Whilst many larger companies have moved releases away from cinemas this side of Christmas, Signature Entertainment is one of those that – with the minimum of fuss – has set about filling the gap. In a nimble bit of programming, it’s promptly moved Honest Thief up to a wide UK release, with IMAX on top. It’s just the kind of mainstream action drama that’s otherwise been a bit missing.

Neeson was, of course, knocking films like this out on an annual basis not too long ago. He very much knows what he’s doing, and most of us are equally well schooled in the rules. In this one, he plays an infamous bank robber. The kind of bank robber who robs for generally good reasons, but he’s also keen to go straight. For Tom – his character – has found a new love in his later years, Kate Walsh’s Annie. It’s really simple: he just wants to turn himself in, hand back the millions he’s nicked, do his time, and then head off into the sunset with his new partner. What could go wrong?

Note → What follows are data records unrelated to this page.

Simulation summary

compound	symmetry	system	functional	remark	result	experimental value
FeSiO3	Pbca	-	r2SCAN+U+rVV10	-	G-modulus 57 GPa; elastic modulus 146 GPa	shear modulus = 52 GPa (295 K, Voigt-Reuss-Hill average of measured elastic constants)
BaCa3TiAs4	P-43n	(110) surface	r²SCAN	-	surface energy σ 1.12 J/m2	-
Mn2Te2Se	#63	-	r2SCAN+rVV10	-	calculated band-gap energy 0.00 eV	-
ZnVC	#12	-	r²SCAN	-	ρ_calc 6.47 g cm⁻³; formation energy with respect to competing phases 74 meV atom⁻¹; energy of cohesion 4.92 eV atom⁻¹; density of states at the Fermi level 0.41 per eV per atom	-
MgB12H9	Cm	-	HSE06	-	calculated direct band gap 3.65 eV	-
CoZn2Sn	P42/mnm	-	r2SCAN+rVV10	-	enthalpy of formation 0.08 eV atom⁻¹	-
TiK2Rb2SiF12	#166	-	r²SCAN	-	atomic volume 16.0 A^3/atom	-
CoV2Hf	#31	-	r²SCAN	the magnetic order is undecided	magnetic moment 0.11 Bohr magnetons per atom	-
NaRbO	#129	-	r²SCAN	-	ρ_calc 3.88 g cm⁻³; formation energy with respect to competing phases -6 meV atom⁻¹; energy of cohesion 2.77 eV atom⁻¹	-
In2B3	Fm-3	-	r²SCAN	-	magnetic moment 0.00 Bohr magnetons per atom	-
RuFe2Mn (001) surface	#123	-	r²SCAN	-	surface energy σ 2.48 J/m2	-
AlGe	R-3m	-	r²SCAN	-	ρ_calc 3.47 g cm⁻³; energy of cohesion 3.48 eV atom⁻¹; density of states at the Fermi level 0.353 per eV per atom	-
Co3In2P4	Pm	-	PET-OMat, harmonic, on a structure that the potential relaxed and DFT didn't	-	minimum optical mode frequency at Γ from a machine-learning force field (MLFF, imaginary modes negative) -16 cm-1; highest Γ-point phonon frequency without LO-TO splitting (machine-learning potential) 455 cm-1; lowest vibrational wavenumber among modes that double the unit cell (machine-learned force field, negative when imaginary) -164 cm-1; largest imaginary phonon frequency from a machine-learning potential (given as negative, 0 if none) -164 cm-1; upper limit of the phonon spectrum predicted by an ML potential 457 cm-1	-
Ga2Se	#147	-	r2SCAN+rVV10	-	atomic volume 22.9 A^3/atom	-
Ti2CdSe4	#227	double counting: fixed, bands: pbesol, kelvin: 600	PBEsol+DMFT at 600 K with a fixed double counting	-	magnetic-ion share of the DMFT DOS at the gap edge where that share is smaller (0 if gapless or if a wide band sets the gap) 0.00 %	-
ordered Th7Hf3.5Ti0.5O22	#1	-	r²SCAN	-	calculated band-gap energy 3.84 eV	-
Be2B2O5	#46	-	r²SCAN	-	enthalpy of formation -2.75 eV atom⁻¹	-
Al3Si	#11	spin-unpolarized	r²SCAN	-	enthalpy of formation 0.08 eV atom⁻¹	-
MnSc2HfSe6	P31c	-	r2SCAN+rVV10	-	ρ_calc 5.60 g cm⁻³; formation energy with respect to competing phases 9 meV atom⁻¹; energy of cohesion 5.11 eV atom⁻¹	-
ZnCoZr3	#63	-	r²SCAN	-	enthalpy of formation -0.13 eV atom⁻¹	-
NaAlO2	Pna21	(100) surface	r2SCAN+rVV10	-	surface energy σ 1.52 J/m2	-
NiTaN2	R-3m	-	r²SCAN	-	atomic volume 12.3 A^3/atom	-
GaZn2MgN3	#160	-	AFQMC on the volume (with the RPA's size correction and r2SCAN's curve)	-	bulk modulus K calculated with AFQMC 153 GPa; volume from auxiliary-field quantum Monte Carlo 11.86 A^3/atom	-
SiB2O5	#36	-	r²SCAN	-	ρ_calc 3.23 g cm⁻³; formation energy with respect to competing phases 172 meV atom⁻¹; energy of cohesion 6.46 eV atom⁻¹	-
MgGeO3 perovskite	Pnma	-	r²SCAN	-	ρ_calc 4.99 g cm⁻³; formation energy with respect to competing phases 185 meV atom⁻¹; energy of cohesion 4.99 eV atom⁻¹	MgGeO3 (ilmenite, R-3): density = 4.97 g/cm³
CoO	#225	-	r2SCAN+U	-	saturation magnetisation μ_0M_s 0.00 T; ferromagnetic stabilization energy relative to the lowest competing magnetic order -63 meV per magnetic atom	-
Al13Mn2	#2	-	r²SCAN	-	atomic volume 15.6 A^3/atom	-
MnCoYO5	#15	-	r2SCAN+U	-	atomic volume 11.1 A^3/atom	-
Co12Pr2P7	#174	-	r²SCAN	-	atomic volume 12.4 A^3/atom	-
Ta5N3	#4	-	r²SCAN	-	magnetic moment 0.00 Bohr magnetons per atom	-
V2Nb3Ge	#131	-	r²SCAN	-	atomic volume 16.1 A^3/atom	-
Cr2SnSe5	Fddd	-	r2SCAN+rVV10	-	largest local moment 2.95 μB; saturation magnetisation μ_0M_s 0.00 T; ferromagnetic stabilization energy relative to the lowest competing magnetic order -6.6 meV per magnetic atom	-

Well. The problem comes when he tries to hand the cash back, and let’s just say that not all the police officers he encounters are entirely on the level. As such, he finds himself without his cash, framed, and in a bit of a bad mood. Asses must, thus, be kicked.

Not that the film is necessarily about kicking too many of them. Co-writer and director Mark Williams instead chooses to spend a bit of time with his characters, and to build them up a little. He’s cast his film well too, with Jai Courtney, Jeffrey Donovan and Robert Patrick delivering able and welcome work. Both Neeson and particularly Walsh are the standouts. And then when the action kicks in, Williams handles that well.

It’s pretty good this, too. Certainly a significant upgrade on the last two Taken films for a start, it fits Neeson comfortably, and he remains a charismatic lead. Williams has clearly put in the work to give this a little bit more to it than your standard film of this ilk, and he does make progress there. On the flipside, it’s not too tricky to work out where the movie’s going, and it’s a very straightforward piece of work. Fun while it’s on, gone when it’s not. Mind you, in current times, who could grumble with that?